-- SELECTED TEXT follows --

So apparently it’s been a little while since I’ve updated this blog. I would apologize for the lengthy gap, but frankly, dipping back into the Tomb of Terrors set should be all the apology you people deserve. This is a bit of a landmark here, too, as I’ve now knocked out the seventh disc in the set, and so am now more than halfway through it. It’s been a long, dark journey, and I for one am proud that’s it’s now four movies closer to being mercifully over.

That’s not to say that all four movies on this disc are bad, but this first one here certainly is. Directed and co-written by Boris Pavlovsky, this is one of those movies where a group of friends gets together for a party and is picked off one by one by a mad killer. It’s a typical entry for the Tomb of Terrors set, both in that instead of a polished, professional film it’s done by a group of friends with a digital camera, and in that it’s not very good.

First, let’s talk about the ways in which is compromised by its effort to avoid any financial costs. This starts off with the time-honored tradition of talking to each other for the first half hour of the film (a classic maneuver, as dialogue doesn’t cost a dime), which becomes a problem when the writers can’t think of anything more interesting for them to discuss than a tedious and lengthy argument (I can’t call this a debate) on who’s better, men or women. I would directly quote some of the lines, but then you’d cry. We also have the title villain, who, no doubt owing to the high costs of roping someone’s grandmother into acting the part, is just one of the writers in a Halloween store mask/wig. There’s also a part where two characters are supposedly trying to drive away to safety, even though the car is visibly not moving. My best guess is that they were having trouble hearing the dialogue over the car engine, but if you’re going to be trying a thing like this, at least have the common sense to film it at an angle that doesn’t show an unmoving tree right next to the car!

The end twist is probably the worst part of a bad movie, however, as it means the film has completely cheated up to this point, while simultaneously trying and failing to rip off a fairly famous early 80s slasher movie in the process. I won’t reveal what it is here, but die hard slasher fans might be able to guess the twist just from that statement alone. It’s not completely without merit, of course -- if nothing else, it’s only an hour long, so it doesn’t linger overmuch, and I freely admit I laughed when one of the characters announces that he found a gun in the house, but they have to be careful with it because it only has one bullet. Thanks for that warning there, pal.

-- SELECTED TEXT concluded --

* _YOUR TASK_:
Answer these from the blog post on a Tomb of Terrors movie:
1. Who directed and co-wrote the movie?
2. What stands next to the car that is visibly not moving?
3. How long is the movie?

-- THE DATA follows --

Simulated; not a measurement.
{"material": "amorphous SiO₂/largely crystalline HfO₂ with an oxide layer of 50% Ga and 50% Zr", "family": "dipole layers between amorphous silica and largely crystalline hafnia", "design": {"dopant": "Zr", "codopant": "Ga", "share": 50}, "added_cations_1e14_per_cm2": {"Ga": 3.63, "Zr": 3.63}, "method": "Learned potentials made this structure. NEP89 quenched the two films, and PET-MAD relaxed them, and then, with every mass set to 25 u, melted the middle of the stack at 5000 K, held it at 3200 K for 4.5 ps, cooled it to 1400 K in 9 ps and then to 100 K, and relaxed it. r²SCAN at 500 eV (PAW, Γ point, dipole correction) then relaxed it for up to 12 steps, towards 0.12 eV/Å. Atoms tagged 0 stayed where the potentials put them, and those tagged 2 moved as one body. The undoped stacks' and crystalline oxides' values were calculated beforehand in the DFT code, with the same PAW files. A threshold shift is the vacuum step of a blank, which is the same stack with a layer of HfO₂, less this stack's.", "check_against_measurements": "This method missed its check: for six elements, differences between mean shifts were 0.32 V off, where 0.25 was allowed and predicting no change gives 0.44. That supports a large change's direction, and not its size. The other quantities are unchecked. No measured shift was compared for Ga. No measured shift was compared for Zr.", "limits": "There is no silicon channel, gate metal or fixed charge, and the layer was put at the interface by hand. The potentials have no explicit long-range electrostatics. PET-MAD's energies favour large dipoles more than r²SCAN's do, so it probably exaggerates differences between layers. The slab's free faces can set its gap. The melt's height is fixed by an assumed volume for each oxide, which the added thickness mostly repeats.", "note": "This is one small glass. Its step scatters from glass to glass by 0.6 to 1.2 V, depending on the layer, so only the mean of many is a prediction. A state's shares are as the DFT code divides it among the atoms, and another division would give other shares.", "zero_of_the_shifts": "The blank only adds HfO₂ to HfO₂, which should shift nothing, yet its vacuum step lies 0.26 ± 0.05 V from that of the stack with no layer, for an unknown cause. So the zero of these shifts is unsure by about that much, and those from the blank were mostly more negative than the measured ones.", "threshold_shift_of_all_cells_V": {"mean": 0.006, "standard_error": 0.062, "cells": 125, "mean_from_the_stack_with_no_layer": 0.278}, "r2SCAN": {"vacuum_step_hafnia_less_silica_eV": -1.702, "slab_gap_eV": 4.32, "highest_filled_state_shares": {"Si": 0.02, "O": 0.96, "Hf": 0.0, "Zr": 0.0, "Ga": 0.02}, "lowest_empty_state_shares": {"Si": 0.0, "O": 0.42, "Hf": 0.19, "Zr": 0.31, "Ga": 0.07}, "threshold_shift_V": 0.31, "largest_force_left_eV_per_angstrom": 0.098, "dopants": {"Ga": {"effective_coordination_number": 3.95, "oxygen_bond_angstrom": 1.848, "share_of_its_oxygens_on_Si": 0.31, "share_of_its_oxygens_on_Hf": 0.54}, "Zr": {"effective_coordination_number": 5.35, "oxygen_bond_angstrom": 2.075, "share_of_its_oxygens_on_Si": 0.0, "share_of_its_oxygens_on_Hf": 0.89}}, "Si_O_Si_bridges": 46, "oxygens_on_one_Si": 4, "O_O_bonds": 0}, "structure_from_the_learned_potentials": {"cell_angstrom": [10.5, 10.5, 29.0], "elements": "Si O O O O O O O O O Si Si O Si O O O O O Si O O Si Si Si O O Si O O O O O Si Si Si Si O O O Si O Si O O Si O Si O O O O O O O Si Si O O Si O Si Si O O Si O O O O O Si Hf Hf O Hf Hf O O O Hf O Hf O O O O O O O O O O O Hf Hf O O O O O O O O O O O Hf O O O Hf O Hf Hf O Hf O O Hf O Hf Hf O O Hf O O Hf O O Hf Hf O Hf O O O Hf O Hf O O Hf Zr O O O O Zr O Zr Zr O O Ga O Ga O Ga O O O Ga O O", "tags": "0100100000001111101000011001101000111101010101101010101100100110000111101112121222122222222111221122211212211212121112121222111221112121111212211111111111111111111111", "positions_angstrom": [[1.001, 0.464, 6.314], [0.641, 9.838, 10.523], [0.733, 9.462, 5.687], [10.414, 1.648, 5.972], [2.68, 9.172, 12.071], [9.079, 9.995, 8.651], [3.467, 5.588, 7.526], [7.79, 6.24, 5.326], [2.524, 7.428, 5.7], [0.857, 7.606, 7.638], [3.625, 1.691, 6.777], [9.263, 5.832, 5.908], [0.218, 4.015, 10.705], [4.18, 9.702, 11.827], [6.79, 1.725, 12.549], [7.733, 4.086, 12.281], [9.319, 6.047, 11.625], [1.061, 4.887, 7.875], [0.969, 0.358, 13.144], [0.24, 6.236, 8.268], [2.949, 3.075, 7.264], [9.174, 3.035, 8.005], [0.988, 7.881, 6.036], [7.894, 5.38, 11.311], [3.442, 2.876, 10.778], [4.939, 6.402, 5.377], [7.831, 2.153, 5.947], [0.359, 2.447, 11.062], [0.51, 6.442, 9.839], [4.55, 7.909, 7.458], [4.602, 2.004, 10.017], [6.599, 3.22, 8.005], [0.977, 0.293, 7.919], [2.572, 4.368, 8.138], [8.008, 2.533, 11.84], [0.024, 0.104, 9.228], [0.296, 5.553, 11.172], [7.371, 8.96, 10.499], [10.41, 6.859, 5.316], [6.87, 6.532, 11.745], [3.802, 6.824, 6.492], [7.811, 2.357, 10.234], [9.294, 2.764, 6.382], [7.872, 4.846, 9.755], [5.089, 1.95, 6.11], [6.271, 7.866, 11.057], [2.997, 4.062, 9.71], [7.906, 3.385, 8.982], [1.989, 2.227, 11.265], [3.947, 0.714, 8.011], [4.454, 0.547, 12.692], [9.305, 6.053, 7.532], [10.406, 1.613, 9.777], [6.349, 5.993, 7.487], [1.172, 5.778, 12.504], [5.193, 1.978, 12.97], [7.565, 9.588, 8.981], [6.233, 4.165, 5.551], [0.196, 4.713, 16.016], [6.339, 5.727, 5.881], [6.504, 0.295, 8.756], [4.949, 0.617, 9.248], [1.092, 9.596, 12.104], [2.498, 0.951, 5.866], [7.126, 8.416, 7.962], [6.422, 2.822, 6.418], [9.533, 4.225, 5.656], [2.291, 2.213, 15.354], [5.534, 7.251, 9.749], [4.316, 3.137, 12.153], [4.438, 9.958, 10.238], [5.906, 7.376, 8.193], [1.824, 2.757, 19.623], [8.727, 2.847, 19.488], [10.464, 1.717, 19.775], [8.795, 7.07, 23.256], [5.37, 8.134, 19.537], [1.792, 8.325, 21.671], [3.49, 9.426, 20.033], [1.795, 0.35, 21.866], [3.544, 9.737, 22.155], [5.294, 8.325, 21.673], [8.819, 7.522, 15.807], [0.047, 5.921, 23.679], [3.544, 3.114, 23.626], [8.794, 5.598, 21.869], [0.044, 8.36, 23.628], [5.293, 3.074, 21.67], [7.04, 3.113, 23.625], [7.044, 8.363, 23.631], [3.546, 0.674, 23.68], [1.553, 3.949, 18.034], [4.568, 1.865, 17.586], [8.856, 1.444, 17.86], [3.545, 4.485, 22.155], [0.044, 9.735, 22.157], [3.599, 7.073, 16.106], [7.49, 5.803, 16.169], [0.045, 3.112, 23.624], [7.043, 0.673, 23.684], [1.795, 3.075, 21.67], [7.134, 9.461, 20.007], [10.455, 4.225, 20.005], [3.545, 5.923, 23.682], [3.646, 6.939, 19.507], [8.794, 8.325, 21.673], [5.296, 0.349, 21.866], [0.031, 0.292, 18.28], [3.483, 4.149, 19.984], [5.293, 5.599, 21.866], [0.097, 6.91, 19.836], [7.044, 9.736, 22.159], [0.135, 8.442, 12.636], [1.796, 7.07, 23.253], [5.147, 3.013, 19.481], [5.226, 2.374, 14.523], [7.088, 0.188, 18.264], [8.793, 0.349, 21.87], [6.858, 0.558, 16.362], [5.295, 1.82, 23.253], [7.186, 6.97, 19.737], [8.794, 1.821, 23.255], [5.294, 7.07, 23.255], [7.043, 5.924, 23.68], [8.774, 9.418, 17.919], [3.499, 0.255, 18.411], [7.092, 4.23, 19.969], [0.045, 0.673, 23.68], [1.796, 1.822, 23.253], [8.335, 9.178, 14.975], [0.052, 9.486, 19.94], [1.878, 7.95, 19.612], [7.043, 4.486, 22.155], [6.871, 1.77, 19.478], [0.045, 4.486, 22.154], [5.267, 9.682, 18.199], [9.118, 6.136, 14.32], [5.562, 6.948, 17.861], [8.889, 8.131, 19.555], [1.797, 5.6, 21.863], [2.067, 8.206, 16.233], [3.54, 8.364, 23.625], [8.794, 3.074, 21.671], [3.836, 5.855, 17.638], [7.075, 5.574, 18.247], [9.078, 6.863, 17.818], [1.854, 9.257, 18.014], [1.788, 1.312, 18.102], [0.358, 7.631, 15.346], [0.094, 5.427, 18.359], [5.388, 4.424, 18.023], [8.583, 0.632, 15.542], [8.802, 4.4, 15.487], [9.598, 2.177, 12.143], [5.276, 8.535, 12.143], [1.512, 0.582, 14.874], [0.064, 0.337, 16.12], [4.162, 2.594, 15.924], [8.784, 4.199, 17.87], [1.716, 3.738, 16.18], [1.738, 6.637, 17.859], [8.618, 2.558, 14.911], [2.725, 9.882, 15.504], [0.133, 6.903, 13.521], [3.597, 1.603, 19.896], [3.471, 4.328, 16.217]]}, "structure_after_r2SCAN": {"cell_angstrom": [10.5, 10.5, 29.0], "elements": "Si O O O O O O O O O Si Si O Si O O O O O Si O O Si Si Si O O Si O O O O O Si Si Si Si O O O Si O Si O O Si O Si O O O O O O O Si Si O O Si O Si Si O O Si O O O O O Si Hf Hf O Hf Hf O O O Hf O Hf O O O O O O O O O O O Hf Hf O O O O O O O O O O O Hf O O O Hf O Hf Hf O Hf O O Hf O Hf Hf O O Hf O O Hf O O Hf Hf O Hf O O O Hf O Hf O O Hf Zr O O O O Zr O Zr Zr O O Ga O Ga O Ga O O O Ga O O", "tags": "0100100000001111101000011001101000111101010101101010101100100110000111101112121222122222222111221122211212211212121112121222111221112121111212211111111111111111111111", "positions_angstrom": [[1.001, 0.464, 6.314], [0.706, 9.642, 10.369], [0.733, 9.462, 5.687], [10.414, 1.648, 5.972], [2.72, 9.095, 12.011], [9.079, 9.995, 8.651], [3.467, 5.588, 7.526], [7.79, 6.24, 5.326], [2.524, 7.428, 5.7], [0.857, 7.606, 7.638], [3.625, 1.691, 6.777], [9.263, 5.832, 5.908], [0.176, 3.943, 10.615], [4.199, 9.678, 11.794], [6.754, 1.695, 12.453], [7.754, 4.086, 12.319], [9.321, 6.036, 11.508], [1.061, 4.887, 7.875], [0.917, 0.283, 12.874], [0.24, 6.236, 8.268], [2.949, 3.075, 7.264], [9.174, 3.035, 8.005], [0.988, 7.881, 6.036], [7.875, 5.372, 11.301], [3.44, 2.885, 10.744], [4.939, 6.402, 5.377], [7.831, 2.153, 5.947], [0.367, 2.396, 11.075], [0.567, 6.409, 9.834], [4.55, 7.909, 7.458], [4.599, 1.998, 10.003], [6.599, 3.22, 8.005], [0.977, 0.293, 7.919], [2.572, 4.368, 8.138], [8.021, 2.52, 11.85], [0.038, 0.032, 9.204], [0.302, 5.463, 11.114], [7.391, 8.953, 10.498], [10.41, 6.859, 5.316], [6.873, 6.527, 11.757], [3.802, 6.824, 6.492], [7.846, 2.369, 10.242], [9.294, 2.764, 6.382], [7.821, 4.837, 9.758], [5.089, 1.95, 6.11], [6.291, 7.865, 11.059], [2.995, 4.078, 9.703], [7.906, 3.385, 8.982], [2.002, 2.241, 11.251], [3.947, 0.714, 8.011], [4.418, 0.547, 12.638], [9.305, 6.053, 7.532], [10.399, 1.485, 9.86], [6.349, 5.993, 7.487], [1.067, 5.624, 12.52], [5.172, 1.977, 12.88], [7.565, 9.588, 8.981], [6.233, 4.165, 5.551], [-0.154, 4.577, 15.575], [6.339, 5.727, 5.881], [6.504, 0.295, 8.756], [4.954, 0.613, 9.236], [1.125, 9.462, 11.945], [2.498, 0.951, 5.866], [7.126, 8.416, 7.962], [6.422, 2.822, 6.418], [9.533, 4.225, 5.656], [2.06, 2.108, 14.957], [5.555, 7.245, 9.753], [4.321, 3.167, 12.097], [4.465, 9.937, 10.214], [5.906, 7.376, 8.193], [1.49, 2.507, 19.184], [8.383, 2.617, 19.039], [10.116, 1.488, 19.347], [8.448, 6.828, 22.818], [5.05, 7.923, 19.116], [1.444, 8.082, 21.233], [3.146, 9.194, 19.582], [1.447, 0.107, 21.428], [3.197, 9.494, 21.717], [4.946, 8.082, 21.235], [8.409, 7.461, 15.527], [-0.3, 5.678, 23.241], [3.197, 2.871, 23.188], [8.447, 5.355, 21.432], [-0.303, 8.118, 23.19], [4.945, 2.831, 21.232], [6.693, 2.87, 23.188], [6.696, 8.12, 23.193], [3.198, 0.431, 23.242], [1.14, 3.666, 17.586], [4.222, 1.679, 17.195], [8.513, 1.151, 17.445], [3.197, 4.243, 21.717], [-0.303, 9.492, 21.72], [3.295, 6.958, 15.723], [7.104, 5.638, 15.778], [-0.302, 2.869, 23.186], [6.696, 0.43, 23.246], [1.447, 2.832, 21.232], [6.814, 9.235, 19.561], [10.093, 4.003, 19.571], [3.198, 5.68, 23.244], [3.35, 6.704, 19.102], [8.446, 8.082, 21.235], [4.949, 0.106, 21.428], [-0.294, 0.05, 17.881], [3.12, 3.912, 19.536], [4.946, 5.357, 21.429], [-0.222, 6.673, 19.415], [6.696, 9.493, 21.722], [0.229, 8.315, 12.561], [1.448, 6.827, 22.815], [4.792, 2.773, 19.038], [5.193, 2.417, 14.415], [6.74, -0.05, 17.82], [8.446, 0.106, 21.433], [6.521, 0.314, 15.925], [4.948, 1.578, 22.816], [6.84, 6.732, 19.367], [8.447, 1.578, 22.817], [4.946, 6.828, 22.818], [6.695, 5.681, 23.242], [8.403, 9.087, 17.394], [3.154, 0.012, 17.91], [6.763, 3.993, 19.543], [-0.302, 0.43, 23.242], [1.448, 1.579, 22.815], [8.098, 9.057, 14.513], [-0.356, 9.257, 19.525], [1.567, 7.675, 19.21], [6.695, 4.243, 21.717], [6.523, 1.549, 19.012], [-0.302, 4.243, 21.716], [4.932, 9.462, 17.766], [8.788, 6.106, 14.031], [5.276, 6.762, 17.45], [8.55, 7.869, 19.138], [1.45, 5.357, 21.425], [1.759, 8.061, 15.889], [3.193, 8.121, 23.187], [8.446, 2.832, 21.233], [3.547, 5.693, 17.216], [6.752, 5.348, 17.85], [8.698, 6.57, 17.475], [1.443, 9.002, 17.665], [1.435, 1.062, 17.691], [-0.027, 7.52, 15.199], [-0.243, 5.194, 17.925], [5.048, 4.215, 17.599], [8.273, 0.484, 15.164], [8.43, 4.297, 15.04], [9.608, 2.2, 12.169], [5.306, 8.542, 12.146], [1.299, 0.458, 14.645], [-0.223, 0.159, 15.732], [3.877, 2.534, 15.6], [8.44, 3.946, 17.422], [1.367, 3.609, 15.739], [1.449, 6.381, 17.453], [8.352, 2.401, 14.574], [2.527, 9.858, 15.488], [-0.126, 6.775, 13.365], [3.259, 1.354, 19.442], [3.106, 4.229, 15.821]]}, "run_times": ["melt and quench of 2 cells with the learned potential PET-MAD, 64 runs (166 atoms): 2,154 to 4,766 s each on 4 vCPUs (AMD EPYC, Intel Xeon).", "r²SCAN relaxation, 128 runs (166 atoms): 99 to 749 s each on 16 vCPUs (AMD EPYC, Intel Xeon).", "HSE06 single point, 4 runs (166 atoms): 464 to 892 s each on 16 vCPUs (AMD EPYC, Intel Xeon)."]}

-- THE DATA concluded --

* _RESULT OF THIS TASK_:
1. Boris Pavlovsky
2. An unmoving tree
3. Only an hour